DataArrays.jl icon indicating copy to clipboard operation
DataArrays.jl copied to clipboard

The rabbit hole that is the data macro

Open johnmyleswhite opened this issue 11 years ago • 6 comments

Right now, the @data macro handles most things correctly except for variables that are equal to NA.

Consider this example:

a, b, c = 1, 2, NA
@data [a, b, c]

This will fail because the type of c isn't known from the surface analysis that the @data macro does. To fix this, we'd need to write out code that analyzes the values of the inputs, which can't be known at compile-time. So the macro needs to write code that does analysis at run-time.

johnmyleswhite avatar Jan 19 '14 00:01 johnmyleswhite

Damn. In the discussion I started on julia-stats a while ago [1], @StefanKarpinski said that he thought [1,NA,2] should be possible at some point, using later-stage functions. Since this means @data wouldn't be needed anymore, I'd say just ignore this for now, and let people use the data() function.

1: https://groups.google.com/d/topic/julia-stats/1CYmgu1Lye0/discussion

nalimilan avatar Jan 19 '14 10:01 nalimilan

I hope staged functions are sufficient. I am going to ignore this for now since I don't see a way forward without new tools in Base.

johnmyleswhite avatar Jan 19 '14 15:01 johnmyleswhite

The right way to do this is to implement datahcat, datavcat, and datahvcat and make the data and pdata macros call these. I have this working, but 1) if we care about accurate type inference, it's a decent amount of code copy/pasted from Base with a few lines changed and 2) it's not currently working because of a bug in setindex!.

simonster avatar Jan 19 '14 23:01 simonster

Oh great. I had naively assumed the *cat functions were builtins.

So much of our codebase is basically copy/pasted from other places that I've got no opposition to doing it again.

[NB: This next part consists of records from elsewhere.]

cubic GaCoRuTa in F4̄3m, ε_biax = -2% in the (111) plane
functional: OFR2
volume per atom: 13.4 Å³ per atom

NbGeAs in P4/nmm
functional: DFT-LDA
calculated bandgap: 0.00 eV

monoclinic Sn₃HfO₈ in P2
functional: r2SCAN meta-GGA
calculated E_g (direct): 3.111 eV

Ba2RuCdO6 in Fm-3m
functional: HSE06 hybrid DFT
density of states within about 0.2 eV of the Fermi energy: 0.482 states/eV per atom
near-E_F spin polarization: 100 %
maximum local spin moment: 1.284 μ_B

tetragonal Mo₁₀B₄AsP in I422
functional: HSE06 hybrid DFT
volume per atom: 12.4 Å³ per atom

Ru3Rh2Co7 in P3m1
functional: BEEF-vdW
remark: doubtful: it includes the strain energy of another functional's geometry
formation energy: 0.10 eV atom⁻¹

triclinic FeCuBr₂I₂ in P1, ε_biax = +1% in the (001) plane
functional: r2SCAN meta-GGA
remark: doubtful
hole conductivity effective mass (directional harmonic mean): 2.497 mₑ

TaNbW6 in Amm2
functional: DFT (PBEsol)
remark: doubtful: it relaxed to a cell whose proportions differ from the given one's by over 8%
formation energy: -0.08 eV atom⁻¹

Ga2AlP2As in Pmm2
functional: AM05
remark: doubtful: it includes the strain energy of another functional's geometry
formation energy: -0.42 eV atom⁻¹

triclinic C₆H₅FN₂ in P1̄, at p = 6 GPa
functional: HSE06+D3(BJ)
remark: doubtful
electron effective mass: 3.16 mₑ

n-butane (C₄H₁₀)
functional: HISS
calculated bandgap: 9.23 eV

TiMnCrO6 in P312, +1.2% shear strain between [0001] and [1-100]
functional: HSE06 hybrid DFT
remark: not the ground state
total magnetic moment per atom: 0.56 μ_B/atom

What's the bug in setindex!?

johnmyleswhite avatar Jan 20 '14 01:01 johnmyleswhite

The bug is that setting a portion of a DataArray to be another DataArray fails if the latter has NAs. #62 has an easy fix that would unfortunately create a bunch of ambiguity warnings if applied to master, but it isn't the complete fix; we should also handle setting a portion of a DataArray to be an arbitrary AbstractDataArray.

simonster avatar Jan 20 '14 01:01 simonster

(And after that change, my tests are still failing, now because of JuliaLang/julia#5448.)

simonster avatar Jan 20 '14 01:01 simonster